Relevant Assets Exception
Directors are advised that, where they wish to avail of this exception, they should ensure that they make themselves aware of the value of 10% of the company’s relevant assets at the time the transaction is being considered. This is because any officer of a company who authorises or permits a company to enter into an arrangement knowing, or having reasonable cause to believe, that the company in entering into the arrangement is contravening the general prohibition is guilty of an offence.
It is possible that, while at the date the arrangement was entered into by the company the value of the arrangement or aggregate arrangements was less than 10% of the company’s relevant assets, the value of the arrangements can subsequently exceed 10% of the relevant assets for a variety of reasons including, for example, because of a fall in the value of those assets.
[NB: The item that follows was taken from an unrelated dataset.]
Calculated properties

r2SCAN gives a (110) slab of AlCu in P4/mmm, tetragonal (film thickness 7.9 Å) (remark: doubtful: it includes the strain energy of another functional's geometry) a surface energy of 1.37 J/m2. r2SCAN+rVV10 predicts that a (110) slab of α-gadolinium dicarbide (film thickness 10.4 Å) (remark: not the ground state; doubtful: it includes the strain energy of another functional's geometry) has a surface energy of 0.93 J/m2. PET-OMat-S (machine-learned potential) predicts that a (100) slab of Ta3B2 in P4/mbm, tetragonal (film thickness 12.4 Å) has a surface energy of 3.09 J/m2. PET-OMat-S (machine-learned potential) gives Ga at the Ge position (GaGe) in Mg2TiGeO6 in R3, rhombohedral (1 in every 4 substituted) a substitution energy of 0.98 eV. r2SCAN+rVV10 predicts that a (110) slab of MgO (magnesium oxide) in F-43m, cubic (film thickness 6.4 Å) has an electron affinity of 2.36 eV. Experiment gives MgO (Fm-3m) an electron affinity of 1 eV. PBEsol predicts that the (11-20) surface of Zn3S2Se in R3m (3.9 Å film) has a mean distance to the nearest neighbour of 2.263 Å, a distance between the film's outermost nuclei of 2.500 Å and a shortest distance between two atoms of 2.239 Å. LDA gives half-Heusler LuPtBi in F-43m, cubic a lattice constant a of 6.531 Å. Measurements on it find a = 6.58 Å (half-Heusler (MgAgAs type), single crystal, X-ray diffraction). r2SCAN gives Au at the Fe position (AuFe) in FeAl2O4 (iron aluminate) in Fd-3m, cubic (1 in every 4 substituted) (remark: doubtful) a density of states within about 0.4 eV of the Fermi level of 0.159 states/eV per atom and a spin polarisation near the Fermi level of -22.51 %. PBE gives a neutral C interstitial in Fe3N in P6322 (24-atom cell) a density of states within about 0.4 eV of the Fermi level of 0.911 states/eV per atom, a spin polarisation near the Fermi level of -46.69 %, a net spin moment of the cell of 33.06 μB and a largest spin moment on one atom of 2.149 μB. WC gives SnSi2 in Imm2, orthorhombic a computed smallest direct gap of 0.621 eV. PET-OMat-S (machine-learned potential) predicts that In3GaSb2N2 in Pm, monoclinic has an energy of formation of 0.09 eV/atom. PBE predicts that the neutral Hf self-interstitial (Hf_i) in HfZrS2Se2 in Pm, monoclinic (supercell size: 24 atoms, reference: pure elements) (remark: doubtful: it includes the strain energy of another functional's geometry) has a defect formation energy of -1.13 eV. PBEsol predicts that a (010) slab of HfNb2CN2 in Imm2, orthorhombic (film thickness 6.6 Å) has a work function of 2.94 eV. revPBE gives a neutral W-on-Zr antisite in ZrW2 in Fd-3m (24-atom cell, W-rich) (remark: doubtful: it includes the strain energy of another functional's geometry) a defect formation energy of 1.11 eV. PBEsol gives Sc3TiN4 in Pm-3m, cubic a density of states within about 0.4 eV of the Fermi level of 0.161 states/eV per atom. PET-OMat-S (machine-learned potential) predicts that Nb2Cr2CN in P4mm, tetragonal has an energy of formation of -0.50 eV/atom. PBE predicts that a (110) slab of B2 CuZn (film thickness 8.4 Å) has a density of states within about 0.2 eV of the Fermi level of 0.367 states/eV per atom. PET-MAD-S 1.6+D3(BJ) (machine-learned potential) predicts that an ultrathin sheet of P2S3 (diphosphorus trisulfide) in P-1, triclinic (2-layer-thick film) has a cleavage energy of 0.30 J/m2. MACE-MPA-0 (machine-learned potential) predicts that Co2NiSi6 in P-3m1, trigonal has an energy of formation of -0.46 eV/atom. SevenNet-l3i5 (machine-learned potential) predicts that S at the N position (SN) in Hf4CN2 in I4/mmm, tetragonal (1 in every 10 substituted) has a substitution energy of 1.33 eV. PET-OMat-S (machine-learned potential) gives RuPt in Pmn2_1, orthorhombic a volume of 14.7 Å³/atom. SevenNet-0 (machine-learned potential) predicts that HfZr2Ti3N6 in C2/m, monoclinic has an energy of formation of -1.75 eV/atom. MACE-MPA-0 (machine-learned potential) gives PbSiC2 in R3m, rhombohedral an energy of formation of 0.75 eV/atom. PBEsol predicts that the (001) surface of ScGaN2 in Fd-3m (6.5 Å film) has an electron affinity of 2.85 eV.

Under such circumstances the directors are required to amend the terms of the arrangements thereby bringing the aggregate value of the arrangements back to within the 10% limit within a period of two months of becoming aware. While failure to amend the terms within two months is not an offence, it does render the arrangement voidable at the insistance of the company.
In circumstances where the aggregate value of arrangements comes to exceed 10% of the company’s relevant assets, it is recommended that directors should seek professional accountancy or legal advice in a prompt manner prior to deciding the most appropriate course of action to bring the aggregate of the arrangements back to within the 10% limit. This is because some of the methods by which the terms might be amended could potentially give rise to taxation or other implications.
The value of a company’s net assets is the aggregate of its assets less the aggregate of its liabilities including any provisions for liabilities or charges.